§ **Exercise instructions**
Within the lines below, find those that hold the string "perovskite" and copy each one.

§ **Exercise inputs**
Calculated properties

ZrTaSiGe3 (Pmm2), 1 + 1 superlattice; HISS; density of states within about 0.4 eV of the Fermi level 0.317 states/eV per atom
Ni3Cu (C2/m, #12); r2SCAN meta-GGA (remark: doubtful: it includes the strain energy of another functional's geometry); energy of formation 0.04 eV per atom
KYbSe2 (P63/mmc); HSE06 hybrid DFT; hole mass (harmonic mean over directions) 0.483 m_e
rock-salt HgTe (Fm-3m); DFT (PBEsol); density of states within about 0.4 eV of the Fermi level 0.529 states/eV per atom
Simulation summary

rVV10 run on Ge3SiC2 (space group P3m1), pressurized to 3 GPa finished: calculated band gap = 0.00 eV
hybrid DFT (HSE06) run on Ce3HfO8 (space group P4/mmm) finished: calculated band gap = 3.37 eV
HSE06@PBE run on ilmenite-type NaNbO3 (space group R-3) finished: calculated band gap = 6.14 eV [experiment: NaNbO3 (Pbcm): band gap 3.4 eV (approximate typical value)]
DFT-PBEsol run on intermetallic W4Mo3 (space group Fmm2), +1% strain applied along the [010] axis finished: calculated band gap = 0.00 eV
LDA (VWN) run on D023 HfAl3 finished: calculated band gap = 0.00 eV [experiment: band gap 0 eV (metallic, no gap)]
DFT (LDA) run on manganese tin nitride (Mn3SnN) (space group R-3m), pressurized to 4 GPa finished: calculated band gap = 0.00 eV
DFT-PBEsol run on zirconium titanium cobalt silicide (ZrTiCo2Si4) (space group Pm) finished: calculated band gap = 0.00 eV
GW (G0W0@PBE) run on lanthanum scandium oxide (LaScO3) (space group P3m1), pressurized to 4.5 GPa finished: calculated band gap = 5.44 eV [experiment: LaScO3 (Pnma) at ambient pressure: band gap 6.0 eV (onset of optical conductivity)]
DFT-PBE run on indium gallium aluminum oxide (InGa2AlO6) (space group Cm) finished: calculated band gap = 2.28 eV
hybrid DFT (HSE06) run on HfSSe, sheet finished: calculated band gap = 1.43 eV
HSEsol run on Na2Si2O5 (space group P4/mmm) finished: calculated band gap = 2.79 eV
HSE06@PBE run on hafnium tin oxide (Hf3SnO8) (space group Pmm2) finished: calculated band gap = 4.22 eV
AM05 run on cubic perovskite CsSnI3 finished: calculated band gap = 0.20 eV
HSE06@PBE run on Ga3AlN4 (space group Pm), -1.5% biaxial strain in the (001) plane finished: calculated band gap = 3.85 eV [experiment: Ga3AlN4 (alloy, P63mc): band gap 3.95 eV (film, 106 nm, 300 K, spectroscopic ellipsometry)]
DFT-PBEsol run on β-Zr finished: calculated band gap = 0.00 eV [experiment: band gap 0 eV (β (bcc), metallic, no gap)]
DFT-PBEsol run on InAl2N3 (space group Cm), +3% biaxial strain in the (010) plane, other dimensions held finished: calculated band gap = 1.22 eV
HSE06@PBE run on Li8SiGeO8 (space group Amm2), +1.6% uniaxial strain along [010] finished: calculated band gap = 6.38 eV
DFT-PBE run on Mg2ZnO3 (space group P-3m1) finished: calculated band gap = 2.89 eV
r2SCAN+D3(BJ) run on NbMo2S3Se3 (space group P3m1), +0.75% biaxial strain in the (0001) plane finished: calculated band gap = 0.00 eV
MS2 run on barium bismuth niobium oxide (Ba2BiNbO6) (space group Pmm2) finished: calculated band gap = 1.42 eV [experiment: Ba2BiNbO6 (double perovskite, R-3): band gap 2.8 eV (film, 300 K, UV-vis-NIR absorption)]
PBE0@PBE run on tin tungsten oxide (SnWO5) (space group Pm), +2.25% (010) biaxial strain, out-of-plane dimension fixed finished: calculated band gap = 3.40 eV
DFT-PBEsol run on Bi2Sb (space group C2/m), -1% uniaxial strain along [001] finished: calculated band gap = 0.00 eV
revTPSS run on potassium tantalum niobium oxide (K2TaNbO6) (space group Amm2) finished: calculated band gap = 2.13 eV [experiment: KTa0.5Nb0.5O3 (alloy): band gap 3.6 eV]
PW91 run on Pb2GeSn (space group P3m1) finished: calculated band gap = 0.00 eV
hybrid DFT (HSE06) run on ZrVCN (space group P4/mmm) (remark: doubtful) finished: calculated band gap = 0.00 eV
DFT-PBE run on BaSrHfTiO6 (space group Cm), -1% strain applied along the [001] axis finished: calculated band gap = 2.41 eV
HSE06@PBE run on PbHfO2S (space group P4/mmm), at 5 GPa finished: calculated band gap = 1.91 eV
DFT-PBE run on intermetallic Re2HgGa (space group P4/mmm) finished: calculated band gap = 0.00 eV
rev-vdW-DF2 run on tantalum carbide (TaC) (space group P3m1), pressurized to 4 GPa finished: calculated band gap = 0.00 eV
DFT-PBEsol run on MgIn2H8 (space group P-3m1) finished: calculated band gap = 2.80 eV
DFT-PBEsol run on SnZnSeTe (space group P3m1) finished: calculated band gap = 0.20 eV
DFT-PBEsol run on lithium iron nickel oxide (Li4Fe3NiO8) (space group R-3m), biaxially strained by -2.4% in the (0001) plane finished: calculated band gap = 0.00 eV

Calculated properties

Al2CeGe2 (P-3m1), (10-11) slab, film thickness 9.7 Å by BEEF-vdW -> density of states within about 0.2 eV of the Fermi level 1.393 states/eV per atom, spin polarisation near the Fermi level 71.44 %, largest spin moment on one atom 1.016 μB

DFT results

crystal	space group	system	functional	remark	result
the reaction MoCl5* → MoCl4* + Cl* on Si-terminated tetragonal MoSi2(112) precovered with 7.3 H per nm²	-	1.24 nm² cell	RPBE//rev-vdW-DF2	the layer rearranges into a higher form than its reference, and a lower one may exist; it may split as it lands; the surface itself rearranges	barrier height from the adsorbed reactant to the transition state 0.64 eV
isolated Ru adatom on Ta(110) whose top layer contains Sn at a fraction of 1/4	-	-	transition-state theory on RPBE with r²SCAN+rVV10's prefactor	not checked against measurements; the added element's arrangement is assumed; the prefactor is assumed, and may be tenfold off	adatom-surface atom exchange rate per path at 25 °C 0.048 s⁻¹; adatom-surface atom exchange rate per path at 100 °C 27 s⁻¹; adatom-surface atom exchange rate per path at 250 °C 37000 s⁻¹; adatom-surface atom exchange rate per path at 400 °C 2e+06 s⁻¹
wurtzite-phase AlN(0001) film with top and bottom VN(001) electrodes shorted together	-	thickness 8 cation planes, B1-VN strained in plane to the ferroelectric, atomically sharp interfaces, monodomain	r²SCAN+rVV10	not checked against measurements; the electrode is strained by up to 7.3%; an electrode reconstructed	out-of-plane polarization Pz of the film's central structure, evaluated at zero field with the nonpolar layered hexagonal phase as the reference 135.4 μC/cm²; out-of-plane strain εzz in the middle of the film (vs. bulk at the same in-plane lattice constants) 0.0 %
dissociation of Mo(HCl)NCl* into MoNCl* and HCl* on Mo/N-terminated β-Mo2N(001)	-	-	rev-vdW-DF2	this method puts whole depositions too far uphill	ΔE_rxn (species adsorbed separately) -0.16 eV
single H adatom on uncoated GaN(10-10)	-	-	rev-vdW-DF2	the same calculation in r2SCAN+rVV10 missed its lab check on barriers	hopping barrier along the easiest diffusion direction 2.066 eV; adatom migration barrier for hopping in the second most favorable direction 2.267 eV
an intermediate of the gas-phase silylation Ir(acac)(CO)2 + SiHCl3 → Ir(SiCl3)(CO)2 + Hacac	-	singlet, whose only reacting bonds are the old Ir-O and the new Ir-Si; Hacac: acetylacetone (enol), acac: acetylacetonate	ωB97M-V//ωB97X-D3(BJ)	not checked against measurements	enthalpy minus the summed enthalpies of the isolated reactants, all at 298 K -65.9 kJ/mol
Mo(110) (clean surface)	-	1,3-diisopropylimidazol-2-ylidene adsorbed, 1.12 nm² periodic slab model	rev-vdW-DF2//r²SCAN+rVV10	this method missed its lab check on desorption	energy change on adsorption of the intact molecule (negative if bound) -3.52 eV
reaction Al(hfac)(CH3)2* → Al(hfac)(CH3)* + CH3* on Cu(111)	-	hfac: hexafluoroacetylacetonate	r²SCAN+rVV10//rev-vdW-DF2	this method puts whole depositions too far uphill	ΔE_rxn (species adsorbed separately) -0.43 eV
strontium zinc antimonide SrZnSb2	Pnma	r2SCAN-optimized geometry with lattice parameters b < c < a	r²SCAN	without dispersion, so weakly bound layers or chains may lie too far apart; its Fermi surface is small, so slight doping could change this greatly	average carrier speed at the Fermi level 4.14 ×10⁵ m/s
isolated system of one neutral krypton atom and one neutral lutetium atom	-	screened-to-unscreened ratio of the internuclear potential, for the lowest state found	scalar-relativistic r²SCAN	not checked against measurements	φ(r = 0.35 Å) 0.0833; φ(r = 0.4 Å) 0.0648; φ(r = 0.45 Å) 0.0513; φ(r = 0.5 Å) 0.0411; φ(r = 0.6 Å) 0.0259; φ(r = 0.7 Å) 0.0169
amorphous Al2O3 with 7.2 OH per nm²	-	tetrakis(dimethylamido)hafnium adsorbed on a full inhibitor layer of aniline (bound by aniline + OH* → C6H6N* + H2O; 4.5 per nm²), 1.11 nm² cell, gas at 10 Pa	transition-state theory on HSE06-D3(BJ)//r²SCAN+rVV10	not checked against measurements; one patch of a glass that a learned potential made; the slab has a lower form; with estimated vibrations	log10 θ_mol,eq (fractional, non-reactive) at 250 °C -8.8
the reaction Ru(EtCp)2* → Ru(EtCp)* + (EtCp)* on Ru(10-15)	-	-	harmonic transition-state theory on r²SCAN+rVV10//rev-vdW-DF2	the same calculation in rev-vdW-DF2 missed its lab check on barriers	log10(kf/s⁻¹) at 200 °C 11.6; log10(kf/s⁻¹) at 300 °C 11.8; log10(kf/s⁻¹) at 400 °C 11.9; log10 of the backward rate constant in site⁻¹ s⁻¹ at 300 °C and unit coverages -8.2; log10 of the reactive sticking coefficient at 300 °C 0.0
electron ionization of gaseous Ru(CO)(PF3) with neutral loss of Ru(PF3) to leave CO⁺ and 2 free electrons	-	-	r²SCAN-D4//ωB97X-D3(BJ)	not checked against measurements; a ground state's spin is unsure	thermodynamic energy threshold E_thr at 0 K 15.99 eV
platinum silicide	Pnma	isolated [001] nanowire with a diameter of 0.44 nm, made, wire stoichiometry Pt3Si3, 6 atoms in the 1D unit cell	RPBE on rescaled r²SCAN geometries	not checked against measurements; partly reconstructed from the ideal cut	energy ΔE above the bulk crystalline phase (T = 0 K) 1.074 eV/atom; (E − E_bulk)/A at 0 K (A the nominal surface area) 1.23 J/m2
zinc- and niobium-codoped wurtzite GaN, with 8.33% and 4.17% of cation sites occupied, respectively	-	relaxed lattice parameters and positions (zero stress), one Ga42Zn4Nb2N48 SQS, no configurational averaging	PBEsol	not checked against measurements	longitudinal sound velocity v33^D 7.64 km/s
amorphous SiO2 with 4.1 OH per nm², carrying the product of O-H* + Mo(PhEt)2 → O-Mo(PhEt)(PhEt·H)*	-	reaction Mo(PhEt)(PhEt·H)* + H2 → MoH(PhEt)(PhEt·H)* + H* (with that H on an atom that held the fragment), 1.45 nm² surface unit cell, gas-phase pressure of 10 Pa	transition-state theory on optB88-vdW//r²SCAN+rVV10	not checked against measurements; a by-product's leaving isn't counted; a lower path may exist; a product has no bond to the surface, and might desorb; a structure isn't fully relaxed; one patch of a glass that a learned potential made; other bonds change too; the precursor's own reaction is doubtful; the product can fall back, so it assumes a further step that takes 1 s; the saddle covers only part of the step; the slab has a lower form	log10 of the site-normalized net reaction rate in s⁻¹ at 150 °C, with competing channels neglected -12.1; log10 of the site-normalized net reaction rate in s⁻¹ at 250 °C, with competing channels neglected -11.8; log10 of the site-normalized net reaction rate in s⁻¹ at 350 °C, with competing channels neglected -11.6; log10 of the site-normalized net reaction rate in s⁻¹ at 450 °C, with competing channels neglected -11.5
Si(100) 2×1 with both atoms of every dimer bearing one H	-	etch step (*Si)2Si(OH)2 + OH(g) → (*Si)Si(OH)3 + *Si• (OH• breaking the Si-Si back bond; once the site has reacted with 1 H2O), in-plane supercell area: 1.18 nm2	RPBE//r²SCAN+rVV10	not checked against measurements	ΔE_rxn (separated reactants → product) -1.96 eV; energy change of reaction from isolated reactants to product, best site found -2.51 eV
fluorinated β-phase Ga2O3(010) with 11.6 F per square nanometre	-	ligand transfer F* + HCOOH → HCOO* + HF, which hands HCOO to a top Ga atom (originally bonded to 3 F and 2 O), in-plane supercell area: 1.37 nm2	ωB97M-V//r²SCAN+rVV10	r2SCAN+rVV10 missed its lab check on barriers; a lower path may exist; the barrier may be largely the molecule's release from another site; the saddle may be that of another motion; the surface is metastable, as it has a lower form	Ea from the adsorbed state 1.28 eV; ΔETS (relative to the separated reactants) -0.36 eV; reverse barrier from the adsorbed products 1.16 eV
Zr–N bond scission by HCl(aq) in the ZrF3-NHZr(OH)3 cluster model of an oxidized Zr nitride surface	-	with 3 extra waters treated explicitly, 1 mol L⁻¹ preassembled etchant, metal first coordinates the incoming group	ωB97M-V/C-PCM//B3LYP-D4	this method missed its lab check; the metal has fewer neighbors than in many solids, so may react far more easily than its film; the metal may hold too few waters; ωB97M-V's barriers on metals are below measured ones; forms with a further bridge, which can be much lower, were left out	Gibbs free energy barrier at 25 °C (largest rise from the reactants or any preceding minimum) 75.3 kJ/mol; log10 of the pseudo-first-order Eyring rate constant per bond in s⁻¹ at 25 °C and 1 mol/L preassociated etchant -0.4
initially bare Pt(111), after adsorbing 7.5 Br per nm²	-	reaction HBr(g) → Br(surface) + 1/2 H2(g), 0.80 nm² cell	r²SCAN+rVV10	this method missed its lab check; a rebuilt layer, which a real surface needn't reach; r2SCAN+rVV10's magnetism here may be an artefact	average reaction energy from zero to this coverage -0.93 eV
gas-phase reaction GaF3 + H2S → GaF2(SH) + HF	-	-	CCSD(T)//PBE0-D3(BJ)	not checked against measurements	heat of reaction at 298 K (ΔH, negative if exothermic) -24.9 kJ/mol
an O vacancy in amorphous In-Ga-Zn oxide (In:Ga:Zn = 3:1:2)	-	168-atom sample no. 3	HSE06 + transition-state theory with r²SCAN prefactors	a learned potential made the glass; not checked against measurements; corrected for the glass's own relaxation	log D (base 10, D in cm²/s) for the +2 charge state at 100 °C -20.4; log D (base 10, D in cm²/s) for the +2 charge state at 200 °C -16.3; log D (base 10, D in cm²/s) for the +2 charge state at 300 °C -13.7; log D (base 10, D in cm²/s) for the +2 charge state at 400 °C -11.8
hydroxylated monoclinic ZrO2(-111), with 4.5 bridging OH per nm²	-	bis(ethylcyclopentadienyl)ruthenium adsorbed on a full inhibitor layer of acetic acid (bound by AcOH + OH* → C2H3O2* + H2O; 4.5 per nm²), less one molecule per cell,, 1.33 nm² cell	transition-state theory on optB88-vdW//r²SCAN+rVV10	not checked against measurements; with estimated vibrations	Arrhenius Ea for molecular desorption at 250 °C 1.19 eV; decadic logarithm of the molecular desorption rate constant in s⁻¹ at 150 °C 4.1; decadic logarithm of the molecular desorption rate constant in s⁻¹ at 250 °C 6.8; decadic logarithm of the molecular desorption rate constant in s⁻¹ at 350 °C 8.6
scandium monosilicide	Cmcm	(010) slab, outer planes as cut: Sc/Sc/Si/Si at depths of 0.0/2.2/2.8/4.4 Å, axes: 4.0 × 9.9 × 3.7 Å	RPBE//rev-vdW-DF2	not checked against measurements	surface formation energy (at mid-range chemical potentials) 2.45 J/m2
monoclinic ZrO2(010) sandwiched between TiN(001) electrodes with an excess of 5.5 O atoms/nm²	-	added O atom (bonded to 6 Ti at 2.16 to 2.27 Å; 4.3 Å into the electrode from the electrode's outer plane) at O on N's site (4.3 Å into the electrode from the electrode's outer plane) in a stack	LAK ΔSCF on r²SCAN geometries	atoms' shifts narrowly missed their lab check; one small model of the interface	O 1s XPS peak position in binding energy (EF = 0, calibrated to one measured peak) 531.33 eV
underdense amorphous InGaZnO4 of density 5.53 g/cm³	-	O atom (of a hydroxyl; neighbours In at 2.10 Å (which has 6 O), In at 2.23 Å (4 O); H at 0.974 Å; 0.97 Å from the defect) at interstitial H (charge -1; as a hydroxyl; nearest metals In at 2.6 Å, In at 2.7 Å, In at 2.9 Å, Ga at 3.1 Å and In at 3.3 Å)	r²SCAN ΔSCF	a learned potential made the glass; metals trap two of the electrons, and in HSE06 such forms are almost never as stable as charge +1; without the cell's charged background, about 0.2 eV higher per unit of positive charge	oxygen 1s core-level binding energy minus its mean value in the film without defects 0.38 eV
PH3(ads) on bare cubic-phase TaN(100), distorted	-	associative (non-dissociative) adsorption at 0.65 nm⁻²	vdW-DF2	the thin slab distorts; the surface is metastable, as it has a lower form	length of the shortest adsorbate-to-surface P-Ta bond 2.68 Å
monoclinic β-Ga2O3 (C2/m) with 1.67% of the Ga atoms replaced by Al (6.3×10²⁰ cm⁻³)	-	ordered neutral dopants, site CN = 6 (O neighbors), undoped-host lattice (r2SCAN), site sym. m, w/o SOC	TASK on r²SCAN geometries	the same calculation in HSE06 missed its lab check; another form is close in energy, and other methods may prefer it	theoretical doped-minus-undoped band gap difference using the host-like band edges 0.010 eV
scandium-doped wurtzite GaN, 50% of cation sites, column-ordered along the c direction	-	variable-cell relaxation to zero stress, Ga24Sc24N48 supercell	r²SCAN	-	cell parameter a 3.380 Å; unit-cell parameter c 5.157 Å
MoO2Cl2 adsorbed on bare W(110)	-	coverage 0.88 per nm², intact	r²SCAN+rVV10	partly dissociated, with a bond stretched by over 18%; at best metastable, as a reacted form is lower in r2SCAN+rVV10	surface distortion energy 0.55 eV; adsorbate strain energy (distortion/interaction analysis) 8.20 eV; interaction energy of the deformed adsorbate and surface -13.94 eV; nonlocal correlation contribution to the adsorption energy (dispersion) -0.71 eV; ΔZPE_ads -0.01 eV; ω_max of the adsorbate (harmonic) 507 cm-1
reaction [Hg(NH3)4]²⁺ + NH3 ⇌ [Hg(NH3)5]²⁺ in aqueous solution	-	-	r²SCAN-D4/SMD//B3LYP-D4 with 12 explicit outer waters	the same calculation in ωB97M-V/SMD missed its lab check; the method's mean absolute error on like measurements is 1.9 log units	binding constant expressed as log10 K at 25 °C -0.6
4H-silicon carbide	-	La hopping between interstitial positions, path: the lowest for long-range travel within one plane, charge +3	r²SCAN	not checked against measurements	migration barrier 2.80 eV; activation volume for migration (positive when the barrier increases with pressure) -2.0 Å3; rate of change of the diffusion barrier with equibiaxial tensile strain in the (001) plane 25 meV/%; min. dE_m/dε over orientations (uniaxial stress ∥ [100], tensile ε > 0) -90 meV/%; largest (most positive) strain coefficient of the migration energy among orientations, under uniaxial tension along [100] 211 meV/%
Computed values

| compound | space group | case | method | remark | defect formation energy [eV] |
|---|---|---|---|---|---|
| Hf2ZrNi4Si4 | C2/m, No. 12 | Ni_Si^× defect (9-fold site), 33-atom host supercell, chemical potentials taken from the elemental phases | HSE06 hybrid DFT | doubtful: it includes the strain energy of another functional's geometry | 2.09 |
In-doped layered hexagonal Al0.83Sc0.17N (8.33% of cation sites, layers held flat), cell and ions relaxed to zero stress, single Al36Sc8In4N48 SQS cell | LDA (remark: not checked against measurements) | lattice constant a 3.376 Å | c-axis lattice parameter 4.247 Å
Al-doped wurtzite Ga0.75Sc0.25N with Al on 33.3% of cation sites, cell and ions relaxed to zero stress, single Ga20Al16Sc12N48 SQS cell | PBEsol | lattice constant a 3.249 Å | c-axis lattice parameter 5.111 Å
Y-doped wurtzite GaN with Y on 16.7% of cation sites, (0001) epitaxial film, +2% biaxial strain, alloy modeled by one Ga40Y8N48 SQS | r2SCAN+rVV10 (remark: not checked against measurements) | lattice constant a 3.350 Å | c-axis lattice parameter 5.163 Å
Zn/Si co-doped rocksalt AlN with 12.5% Zn and 12.5% Si on the cation sites, cell and ions relaxed to zero stress, single Al36Zn6Si6N48 SQS cell | LDA (remark: not checked against measurements) | lattice constant a 4.026 Å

§ **Exercise answer**
AM05 run on cubic perovskite CsSnI3 finished: calculated band gap = 0.20 eV
MS2 run on barium bismuth niobium oxide (Ba2BiNbO6) (space group Pmm2) finished: calculated band gap = 1.42 eV [experiment: Ba2BiNbO6 (double perovskite, R-3): band gap 2.8 eV (film, 300 K, UV-vis-NIR absorption)]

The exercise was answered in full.